Late Winter
March 2015
Creole Nuance
Back in the 1990s, New Orleans kidnapped the word “creole” and threw it into a pot of hot roux. Not nice! Did a fertile, far-reaching concept like creole deserve to be appropriated by a single city or cuisine? Indeed, no. We cast this conceit facetiously, but when we hear the word “creole” tossed around casually like an ordinary lowercase adjective we get a little huffy. Creole influence combines Old World, New World, and African culinary culture. Today, a description of African influence in creole cuisine has devolved to suggest merely “Caribbean,” but such a perspective diminishes creole’s sphere of influence. Anything truly creole has a big chunk of western Africa attached to it—it is as simple and as complicated as that. The apparently unconnected histories of the recipes in this newsletter turn out to have a beautiful commonality: yes, they are all creole! Tracking Southern food traditions as they bounce from continent to continent is fascinating if you love the chase. And we do, especially when the resultant discoveries come wrapped in seductive flavors.
Calas
We begin with rice for breakfast and our continuing fascination with the vast but now nearly vanished imprint of rice breads on Antebellum cuisine. Calas, aka rice beignets, fuse African and French-Caribbean fritter and bread traditions. Yeast-risen, light and warm, with a moistness at their centers punctuated by occasional soft kernels of Carolina Gold rice and an exterior reminiscent of tiny crystals hammered from hard candy, good calas practically scream N’awlins. And why not? Black women were hawking calas from food carts down there before Louisiana was even part of the United States. They are totally addictive, and drop dead easy to make. Watch out!
Lacquered Scallops
These shallow pan-fried citrus-cured sea scallops dusted in oat and rice flour come by way of our guys at the mill who, in addition to farming and milling, also cook with Anson Mills products everyday. It was they who prompted us to share the recipe with you. If that isn’t enough, chefs have been using Anson Mills oat flour for years to provide lightness, a crisp finish, and a furtive caramel spice nuance to pan-fried dishes. Combined with Carolina Gold Rice Flour, Anson Mills 18th Century Style Rustic Toasted Oat Flour produces a wondrously flavored ultimate crisp finished texture in any black skillet fry-down. The combination is a beautiful mash-up of Afro-Caribbean and Huguenot creole foodways.
Crisp Polenta Integrale
The elements of this dish are simple: deep-fried coarse polenta under a drift of finely rasped Reggiano. But a literal description falls far short of conveying how utterly sublime it is. The wedges are thick, the finish uniformly crisp and craggy, the flavor a jolt of fried corn, and the interior, hot buttered mush that stays just on the firm side of tender. Obviously, crisp polenta goes to flavors emanating from Italy.

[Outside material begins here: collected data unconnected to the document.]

crystal; theory; remark; mass density ρm [g/cc]
In9Sb26Se65 glass; ML-r2SCAN+rVV10; a learned potential made the glass; 5.21
72SiO2·20BaO·8ZrO2 glass; ML-r2SCAN+rVV10; a learned potential made the glass; 3.26
amorphous As27Ge23Se50; ML-r2SCAN+rVV10; a learned potential made the glass; 4.42
amorphous Si87Ca10Fe3 oxide; ML-r2SCAN+rVV10; a learned potential made the glass; 2.37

Estimates from a network trained on simulations for materials that may not exist:

| Formula | Method | Remark | Effective metal work function [eV] |
|---|---|---|---|
| Al2O3 covered by crystalline Hf3TiN4 | ML-r2SCAN meta-GGA | a learned potential made the glass; this method failed a lab check | 5.08 |
| LaSn on amorphous HfO2 | ML-r2SCAN meta-GGA | a learned potential made the glass; this method failed a lab check | 3.32 |
| HfSiO4 covered by IrTa | ML-r2SCAN meta-GGA | a learned potential made the glass; this method failed a lab check | 4.34 |
| ZrO2 covered by La3Au, interfacial oxygen 7 nm⁻² | ML-r2SCAN meta-GGA | a learned potential made the glass; this method failed a lab check | 3.53 |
cubic HfW2 (100) grown on bcc Rb (100) by ML-r2SCAN+rVV10 (remark: this method failed a lab check) => separation work 1.23 J/m²
interface of ZnxCd1−xSe (x = 0.3125) with CdS1−xSex (x = 0.375), strained to Ge (110) by ML-HSE06 with spin–orbit coupling (remark: this method failed a lab check) => valence band step from the second layer to the first layer 0.34 eV
BaSc2S4 [Pnma], v_S migration, ion charge: -2, path: the easiest by ML-r2SCAN on a learned potential's paths => Em 1.08 eV
Ti5MnFe6 [Immm], (011) surface by ML-r2SCAN => surface energy 2.44 J/m²
amorphous silicon scandium yttrium lanthanum oxide (Si0.54Sc0.26Y0.13La0.07O1.77) by ML-r2SCAN (remark: a learned potential made the glass) => energy of formation -3.29 eV per atom
LaPd5 on GaAs(001) by ML-r2SCAN with HSE06 band edges (remark: this method failed a lab check) => Ec − EF at the interface 0.68 eV
ZnBe2Te3 [I-4m2] by ML-r2SCAN => r2SCAN high-frequency relative permittivity 7.14
LiCrP2S6 [C2/c] by ML-r2SCAN and r2SCAN+rVV10 => low-frequency dielectric constant 9.1
Ca2ZnO2BrCl [I4mm] by ML-r2SCAN => electron effective mass 0.42 m_e
Mg4SnGe [P4/mmm] by ML-r2SCAN => hole effective mass 0.306 m_e
HoSeBr [Pmmn], sulfur interstitial by an ML model of the study of a defect (r2SCAN+rVV10, against HSE06's band edges) (remark: further charges may be stable) => mid-gap defect formation energy in the most favourable chemical-potential limit 1.61 eV
Ga2O3 [R-3c], (11-20)-oriented surface by an ML model of the study of adsorption in HSE06+D4 (starting from r2SCAN's structures) => adsorption energy of hydrogen from HSE06 with the D4 dispersion correction -0.11 eV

Surrogate-model predictions for possibly hypothetical materials (not first-principles results)

At the ML-r²SCAN level, PdHf2Ag (Fm-3m, no. 225) shows an imaginary dielectric function ε_2 (interband only) at 1 eV of 27.1. At the ML-r²SCAN level, SrLaIr8B2 (P6/mmm, no. 191) shows an imaginary dielectric function ε_2 (interband only) at 1 eV of 50.8. According to ML-r²SCAN, CoRuAl2 (P4/mmm, no. 123) has an imaginary dielectric function ε_2 (interband only) at 1 eV of 22.3. According to ML-r²SCAN, LaIrSnN (P4/nmm) has an imaginary dielectric function ε_2 (interband only) at 1 eV of 4.41. According to ML-r²SCAN, IrPd4In5 (Cmmm) has an imaginary dielectric function ε_2 (interband only) at 1 eV of 12.7. According to ML-r²SCAN, LiTa2B6 (P6/mmm, no. 191) has an imaginary dielectric function ε_2 (interband only) at 1 eV of 21.4. At the ML-r²SCAN level, Ta5VIr2 (P-4m2, no. 115) shows an imaginary dielectric function ε_2 (interband only) at 1 eV of 50.6. At the ML-r2SCAN+rVV10 level, La3GaN (Pm-3m) shows an imaginary dielectric function ε_2 (interband only) at 1 eV of 25.3.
Compound & Symmetry & Theory & Electron effective mass [m_e] \\
\hline
triclinic Ba$_{9}$Sr$_{7}$Ta$_{2}$MnP$_{6}$N$_{12}$ & P$\bar{1}$ & ML-r²SCAN & 3 \\
cubic PdMnIn$_{2}$F$_{6}$ & Fm$\bar{3}$m & ML-r²SCAN+U & 0.7 \\
AlBO3 & R-3c & ML-HSE06 with spin-orbit coupling where it matters, over all directions & 0.9 \\
trigonal Mn$_{11}$Ta$_{4}$O$_{21}$ & P$\bar{3}$c1 & ML-r²SCAN+U & 1.1 \\
Ba2Sr3MgTe3As2 & R-3m & ML-r²SCAN+rVV10 & 0.4 \\
orthorhombic BaLiScCl$_{2}$F$_{4}$ & Pbam & ML-r²SCAN & 15 \\
Nd2SF4 & R-3m & ML-r²SCAN & 1.2 \\
TlH2NbO4 & P21/c & ML-r²SCAN & 1.5 \\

# Neural-network predictions for real and hypothetical materials

Calculations on O11PdPr2Sn2Zn2 (space group I-4m2, #119) with ML-r²SCAN+rVV10 yield a static dielectric constant of 14.4.

With ML-r²SCAN on a learned potential's paths, we obtain for K diffusion via vacancies in H6KN3Sr (space group P21/c, #14) (ion charge: 2, path: the easiest) an Em of 0.52 eV.

Calculations on Ta deposited on GaN(000-1) with ML-r²SCAN yield an energy per unit interface area of -0.26 J m-2.

Calculations on a neutral Be vacancy in BeLaSe (space group P63/mmc, #194) (Be-rich growth conditions) with ML-r²SCAN yield a defect formation enthalpy ΔHf of 0.19 eV.

With ML-DD-r²SCANH with spin-orbit coupling, we obtain for Cd6Hg2SSe4Te4Zn (space group P21/c, #14) a predicted band gap Eg of 1.23 eV.

With ML-r²SCAN+rVV10 with HSE06 band edges, we obtain for MgTe2O5(001) with a BaZrO3(100) overlayer a valence-band offset (BaZrO3 minus MgTe2O5) of -1.13 eV.

With ML-r²SCAN, we obtain for Co7Sn6Zr6(011) surface (space group C222, #21) an E_surf of 1.81 J m-2.

With ML-r²SCAN, we obtain for C49-TiAg2 deposited on Si(001), with segregated Ga an energy per unit interface area of 0.29 J m-2.

Calculations on In0.5Al0.5P/In0.125Al0.875As0.375P0.625 on Ge(110) with ML-HSE06+SOC (remark: this method failed a lab check) yield a conduction-band offset (In0.125Al0.875As0.375P0.625 minus In0.5Al0.5P) of -0.09 eV.

Calculations on a dilute Ga solute in Ru (space group Fm-3m) with ML-r²SCAN yield a solution enthalpy referenced to the pure solute element of -0.33 eV.

With ML-r²SCAN, we obtain for HfRh deposited on Si(111), with segregated Hf an energy per unit interface area of -0.25 J m-2.

With ML-HSE, we obtain for W on Y's site in YMo2SbO9 (space group C2/c) (remark: further charges may be stable) a donor level (0/1+) above Ev of 3.00 eV.

With ML-r²SCAN+rVV10, we obtain for monolayer Bi2Se3 on MoSi2(110) an unrelaxed work of separation W_sep of 1.21 J m-2.

With ML-r²SCAN, we obtain for LaZn5 (space group P6/mmm, #191) a ΔHf of -0.34 eV atom⁻¹.

Calculations on Sc2Ni2Zn (space group P4/m) with ML-r²SCAN yield a modulus of elasticity in shear of 35.3 GPa.

With ML-r²SCAN+rVV10, we obtain for a PdTe2 contact to 1L SnS2 an unrelaxed work of separation W_sep of 0.24 J m-2.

# Machine-learning estimates for materials that may not exist (not calculations)

crystal & symmetry & case & method & heat capacity weighted anharmonic linewidth percent of frequency \\
\hline
WInO4 & Cmmm, no. 65 & at 300 K & ML-r2SCAN+U & 1.29 \\
Al3SiCN3 & Fm-3m, no. 225 & at 300 K & ML-r2SCAN & 0.62 \\
PdFe2BaO6 & R3, no. 146 & at 300 K & ML-r2SCAN & 2.21 \\
Pr2Be2SiO7 & P-421m & at 300 K & ML-r2SCAN & 1.43 \\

Output of a DFT surrogate for real and hypothetical materials (not simulated directly)

ML-HSE06 with spin-orbit coupling where it matters, averaged at 300 K, over all directions predicts that Cu4CdSrSi2S8 (P-42m, #111) has a HSE06 mean hole effective mass m_h* of 1.1 m0. ML-r²SCAN+rVV10 predicts that Ce2PCl3 (C2/m, #12) has an effective mass of a hole (m*_h) of 22 m0. ML-DFT (r2SCAN) predicts that Li4Al3Ge3O12Cl sodalite has an effective mass of a hole (m*_h) of 25 m0. ML-DFT (r2SCAN) gives Mg2ZrSnO6 (R3) an effective mass of a hole (m*_h) of 4 m0. ML-r²SCAN+rVV10 predicts that C22H28Cl2N4O2PtS2 (P-1, #2) has an effective mass of a hole (m*_h) of 14 m0. ML-DFT (r2SCAN) predicts that KScTiO4 (I4mm, #107) has an effective mass of a hole (m*_h) of 2.4 m0. ML-DFT (r2SCAN) predicts that Rb2LiIrO6 (Fm-3m, #225) has an effective mass of a hole (m*_h) of 4 m0. ML-DFT (r2SCAN) predicts that Gd2HfSe5 (Pnma, #62) has an effective mass of a hole (m*_h) of 0.6 m0. ML-r²SCAN+U gives NiRh2O4 (C2, #5) an effective mass of a hole (m*_h) of 4 m0. ML-DFT (r2SCAN) gives BaCaSi (P4/nmm) an effective mass of a hole (m*_h) of 0.9 m0. ML-DFT (r2SCAN) gives Li3MnO4 (Pmn2_1, #31) an effective mass of a hole (m*_h) of 6 m0. ML-r²SCAN+rVV10 gives Rb2SrCaAs2 (P-4m2) an effective mass of a hole (m*_h) of 3 m0.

Approximate values from a learned model for possibly hypothetical materials:

tetragonal Rb₂ThBr₅Cl (I4mm, #107); ML-r²SCAN+rVV10; hole mass 1.67 m_e
rhombohedral strontium zinc oxide (SrZnO₂) (R3̄m, #166); ML-r2SCAN; hole mass 2.14 m_e
rhombohedral La₆Sm₂Zn₃Sn₃O₂₁ (R3̄, #148); ML-r2SCAN; hole mass 1.60 m_e
monoclinic Hf₆H₃₆C₂₃SO₉ (P2/m, #10); ML-r²SCAN+rVV10; hole mass 4.6 m_e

# Neural-network predictions for known or invented materials (not simulated directly)

When Mo2TiN3 (space group I4/mmm) is calculated with ML-r2SCAN, quasi-harmonic to first order, the r2SCAN-calculated average linear thermal expansivity at T = 300 K is 7.2 ppm/K. When C16H12N2S3 (space group P-1) is calculated with ML-r2SCAN, the α$_{V}$/3 at 300 K is 22.7 ppm/K. We ran ML-r2SCAN on monoclinic B$_{3}$GaN$_{4}$ (space group Cm) and found that its α$_{V}$/3 at 300 K is 2.8 ppm/K. We ran ML-r2SCAN+rVV10, quasi-harmonic to first order on BaBe2As2 (space group I4/mcm) and found that its r2SCAN-calculated average linear thermal expansivity at T = 300 K is 13.1 ppm/K. When tetragonal HfO$_{6}$Sn$_{2}$ (space group P4$_{2}$/mnm) is calculated with ML-r2SCAN, quasi-harmonic to first order, the r2SCAN-calculated average linear thermal expansivity at T = 300 K is 3.1 ppm/K. When trigonal Ni$_{8}$Zn (space group P$\bar{3}$1m) is calculated with ML-r2SCAN, the α$_{V}$/3 at 300 K is 12.0 ppm/K. We ran ML-r2SCAN, quasi-harmonic to first order on cubic Br$_{8}$Li$_{6}$Mg (space group Fm$\bar{3}$m) and found that its r2SCAN-calculated average linear thermal expansivity at T = 300 K is 37.4 ppm/K. We ran ML-r2SCAN on trigonal manganese monosulfide (space group P3m1) and found that its α$_{V}$/3 at 300 K is 3.7 ppm/K. When Hf4Sc4AgAu (space group P2/m) is calculated with ML-r2SCAN, the α$_{V}$/3 at 300 K is 9.3 ppm/K. When monoclinic magnesium indium selenide (space group P2/m) is calculated with ML-r2SCAN, the α$_{V}$/3 at 300 K is 13.6 ppm/K. When hexagonal CuSe$_{2}$Y (space group P6$_{3}$/mmc) is calculated with ML-r2SCAN, quasi-harmonic to first order, the r2SCAN-calculated average linear thermal expansivity at T = 300 K is 9.5 ppm/K. When V2GeS3 (space group Imm2) is calculated with ML-r2SCAN, the α$_{V}$/3 at 300 K is 11.3 ppm/K. When hexagonal titanium tin carbide (space group P6$_{3}$/mmc) is calculated with ML-r2SCAN, the α$_{V}$/3 at 300 K is 8.1 ppm/K. When tetragonal calcium peroxide (space group I4/mmm) is calculated with ML-r2SCAN, the α$_{V}$/3 at 300 K is 19.0 ppm/K. When Rb2GeSe3 (space group C2/m) is calculated with ML-r2SCAN, the α$_{V}$/3 at 300 K is 28.1 ppm/K. When Pd5PbSn (space group P4/mmm) is calculated with ML-r2SCAN, quasi-harmonic to first order, the r2SCAN-calculated average linear thermal expansivity at T = 300 K is 13.5 ppm/K. When rhombohedral Ta$_{7}$W (space group R$\bar{3}$m) is calculated with ML-r2SCAN, the α$_{V}$/3 at 300 K is 6.1 ppm/K. We ran ML-r2SCAN, quasi-harmonic to first order on hexagonal Ge$_{2}$Rh$_{3}$Y (space group P6/mmm) and found that its r2SCAN-calculated average linear thermal expansivity at T = 300 K is 9.7 ppm/K. When monoclinic Bi$_{2}$O$_{12}$Se$_{3}$ (space group C2/c) is calculated with ML-r2SCAN, quasi-harmonic to first order, the r2SCAN-calculated average linear thermal expansivity at T = 300 K is 11.7 ppm/K. When Pd4Al3Ga (space group R3) is calculated with ML-r2SCAN, quasi-harmonic to first order, the r2SCAN-calculated average linear thermal expansivity at T = 300 K is 11.6 ppm/K. We ran ML-r2SCAN, quasi-harmonic to first order on AlHfNb (space group P4/nmm) and found that its r2SCAN-calculated average linear thermal expansivity at T = 300 K is 7.7 ppm/K. We ran ML-r2SCAN, quasi-harmonic to first order on orthorhombic Ga$_{2}$Si$_{3}$Ti (space group Fmm2) and found that its r2SCAN-calculated average linear thermal expansivity at T = 300 K is 11.9 ppm/K. When triclinic O$_{36}$WY$_{17}$Zr$_{6}$ (space group P1) is calculated with ML-r2SCAN, the α$_{V}$/3 at 300 K is 6.7 ppm/K. We ran ML-r2SCAN+rVV10, quasi-harmonic to first order on PbMgGeS4 (space group I-4) and found that its r2SCAN-calculated average linear thermal expansivity at T = 300 K is 12.2 ppm/K.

Our polenta integrale, curiously, is made from Caribbean origin maize that by the mid 1500s migrated to what is now the Trentino–Alto Adige region of Italy.
Sauce Piperade
After my (Kay’s) good buddy Adam Ried served me an irresistible piperade with scrambled eggs for breakfast last fall, I had a feeling this gorgeous French Basque sauce/condiment might offer a colorful umami counterpoint to our crisp-finished polenta (see above). So I asked Dawn Yanagihara to work up a version based on Adam’s notes. (Are there any seconds, please?) Thus did piperade become a little Cook’s Illustrated reunion recipe for the three of us! This is truly a condiment phenom, all silky roasted peppers sweated in olive oil with onions, garlic, and tomatoes. It is superb on nearly everything. Our particular take on this Basque classic eliminates the modern green bell pepper altogether in favor of its sweeter red sister, and forsakes perforce the racy, fresh piment d’Espelette, a New World origin pepper that arrived in Basque country at about the same time as did our polenta corn in Italy, for its dried counterpart. The legacies of both polenta and piperade suggest creole connections in African and native Caribbean cookery.
Laissez les bon temps rouler, y’all, and Good Food!